• TASK REQUIREMENTS
According to the article on the Gram Sabha meeting in Kalahandi, what annual capacity was the bauxite refinery to have?

• TEXT UNDER STUDY
....

Sandeep Sahu

By Sandeep Sahu

Weeks before the 2004 elections, I happened to be Kalahandi. After completing the day’s work, I happened to meet a few people who had just returned from the Gram Sabha earlier in the day where consent was wrested for setting up of the 1 million ton per annum (MTPA) capacity bauxite refinery by Vedanta. The account of the Gram Sabha meeting they presented was scary, to say the least. Hundreds of armed police personnel had virtually taken over the meeting venue; vocal opponents of mining in Niyamgiri in the village had been whisked away by cops; those who could have raised an objection had been warned by the local administrator against voting against the resolution; the Collector and the SP were at the spot trying to ensure that the operation was completed without a hitch. The presence of the Collector and SP at a meeting that should have been overseen by officials of the local administration in normal course left no room for doubt about the determination of the Naveen Patnaik government to secure the consent of the Gram Sabha, at gun point, if necessary.

....

• PROVIDED MATERIAL
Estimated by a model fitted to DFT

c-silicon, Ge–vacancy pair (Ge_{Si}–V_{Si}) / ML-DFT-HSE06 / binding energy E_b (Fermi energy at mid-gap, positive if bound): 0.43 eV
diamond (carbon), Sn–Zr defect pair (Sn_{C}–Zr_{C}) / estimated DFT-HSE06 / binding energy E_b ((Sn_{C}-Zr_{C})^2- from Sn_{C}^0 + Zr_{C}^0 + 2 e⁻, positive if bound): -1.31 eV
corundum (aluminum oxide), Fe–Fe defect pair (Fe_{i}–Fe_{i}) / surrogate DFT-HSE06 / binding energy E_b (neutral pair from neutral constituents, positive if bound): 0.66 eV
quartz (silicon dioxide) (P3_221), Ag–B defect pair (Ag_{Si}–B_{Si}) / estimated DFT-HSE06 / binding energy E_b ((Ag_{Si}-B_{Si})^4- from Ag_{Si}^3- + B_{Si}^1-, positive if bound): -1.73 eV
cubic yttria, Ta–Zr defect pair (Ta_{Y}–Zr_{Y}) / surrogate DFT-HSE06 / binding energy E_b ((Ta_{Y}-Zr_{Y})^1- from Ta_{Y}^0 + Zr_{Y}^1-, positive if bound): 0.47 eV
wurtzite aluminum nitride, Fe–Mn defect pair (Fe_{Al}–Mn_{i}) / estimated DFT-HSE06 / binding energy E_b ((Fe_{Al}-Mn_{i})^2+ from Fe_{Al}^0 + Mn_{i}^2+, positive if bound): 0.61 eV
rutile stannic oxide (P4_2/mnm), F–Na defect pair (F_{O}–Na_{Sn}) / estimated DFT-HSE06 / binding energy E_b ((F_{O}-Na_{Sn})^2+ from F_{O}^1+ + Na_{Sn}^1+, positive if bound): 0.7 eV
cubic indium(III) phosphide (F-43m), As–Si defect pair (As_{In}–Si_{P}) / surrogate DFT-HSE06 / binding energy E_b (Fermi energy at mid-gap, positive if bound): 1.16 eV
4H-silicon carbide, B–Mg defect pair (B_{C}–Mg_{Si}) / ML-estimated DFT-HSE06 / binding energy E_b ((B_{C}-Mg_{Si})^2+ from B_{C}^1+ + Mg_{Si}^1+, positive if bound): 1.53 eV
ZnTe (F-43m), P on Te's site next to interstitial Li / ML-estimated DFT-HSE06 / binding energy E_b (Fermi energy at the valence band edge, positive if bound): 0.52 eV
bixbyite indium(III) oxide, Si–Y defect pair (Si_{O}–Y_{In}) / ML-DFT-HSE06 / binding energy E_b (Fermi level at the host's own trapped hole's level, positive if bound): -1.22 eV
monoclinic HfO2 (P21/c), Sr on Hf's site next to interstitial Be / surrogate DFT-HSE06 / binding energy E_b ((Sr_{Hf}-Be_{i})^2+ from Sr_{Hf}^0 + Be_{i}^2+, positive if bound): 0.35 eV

....

• WRITTEN SOLUTION
1 million tons per annum (MTPA)